PS Sorry to be heavy.
Recently Spotted:
*crickets*
Here is some advice Bugs, introduce her to Iga. After 5 minutes she will come crying to you.
Thanks, you guys are priceless. Between time-proven pearls of wisdom, psychotic revenge advice and man-ass, you cheer me up...
I'm smiling, though my heart is still bleeding.
So today I agreed to meet, as friends, after a 10 day break from all communication. So we spent the day together, as friends. Went walking, had lunch, went walking some more, had a coffee, chilled and played backgammon ... as friends. And then we parted, as friends. The way I feel right now I might as well have picked off the scabs of my wounds with my nails and rubbed salt and alcohol in them.
I know i'm a pathetic idiot and it's all my fault for going along. But this is how desperate I am.
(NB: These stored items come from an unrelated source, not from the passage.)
Estimates, from a fitted model

Columns: ML-estimated optical dielectric constant; ML-estimated thermal conductivity λ [W/(cm K)]; ML-estimated Debye temperature [K]
CI₃, 5.2, 0.0143, 110
CsK₄Te₂Cl₁₃, 3.31, 0.0053, 170
Fe₂Rb₃S₆Te₃Y₃, 6.0, 0.0134, 220
Er₂CuO₄ (erbium copper oxide), 5.7, 0.062, 370
MnBi₀.₁₁Sb₁.₈₉Te₄, 30.2, 0.0113, 160
In₀.₁₈Ga₀.₈₂P (indium gallium phosphide), 9.1, 0.198, 410
Ag2Bi2Pb3O10, 6.5, 0.0131, 230
CaGaAlS4, 4.82, 0.0174, 330
BaBi₀.₁Sb₁.₉Te₄, 20.7, 0.0062, 160
Zn3Bi2Se3O12, 3.90, 0.0108, 270
Sr2Mg2Fe12O22, 4.83, 0.0484, 500
Cs₃Al₀.₉₅Ga₀.₀₅As₂ (cesium aluminum gallium arsenide), 5.5, 0.0059, 120
ordered Cs₀.₅Na₀.₅Br, 2.62, 0.0072, 150
Zn₀.₇Ni₂.₃O₄ (zinc nickel oxide), 7.0, 0.057, 450
SrBiGaO₄ (strontium bismuth gallium oxide), 3.99, 0.0159, 310
NI (I4/mmm), 6.1, 0.0276, 120
CaYGaO₄ (calcium yttrium gallium oxide) (I4/mmm, no. 139), 3.57, 0.0442, 510
Sr₂C (strontium carbide), 8.1, 0.0331, 220
YbTeO₃, 4.22, 0.0261, 320
RbTb₁₅S₂₄ (rubidium terbium sulfide), 6.6, 0.0145, 280
Ir₀.₆₁₆₄V₀.₀₅₃₆S₂ (iridium vanadium sulfide), 11.5, 0.079, 330
Fe₂CaSb₂O₇ (R32, no. 155), 4.58, 0.0242, 420
Sc₂S₄Fe₀.₉Cu₀.₁, 6.6, 0.0303, 360
MgAs2Ge, 9.7, 0.084, 300
CdSc₂O₄ (cadmium scandium oxide) (Fd3̄m, no. 227), 3.88, 0.073, 490
PF3, 1.89, 0.0172, 160
Ni₀.₂₅Ca₀.₇₅F₂ (nickel calcium fluoride), 2.10, 0.0320, 490
MgEu₀.₀₃Cd₀.₉₇Te₂ (magnesium europium cadmium telluride), 5.9, 0.0216, 170
Al₀.₆₄In₀.₀₃₂₅Rh₀.₀₉₇₅Ga₀.₂₃N, 4.82, 0.110, 700
BiB₃O₅.₆₄Ni₀.₃₆, 3.32, 0.0263, 390
Ge₂Sb₂Te₄S, 32.2, 0.00497, 190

Please don't feel you have to reply. I realise i'm being a sad bastard and please don't feel you have to indulge me. You've all been extremely helpful and supportive and I appreciate it more than my words can say. It's my fault i'm not able to get over this and move on and i take full responsibility
Welcome to the Friend zone.
It's is like the Phantom Zone in Superman, but in the Friend zone not even the mighty Zod can escape.
The How to Serve Man episode of The Twilight Zone would be quite apt; or at least the short story's angst that inspired it.
Yep. She's sending mixed messages for sure.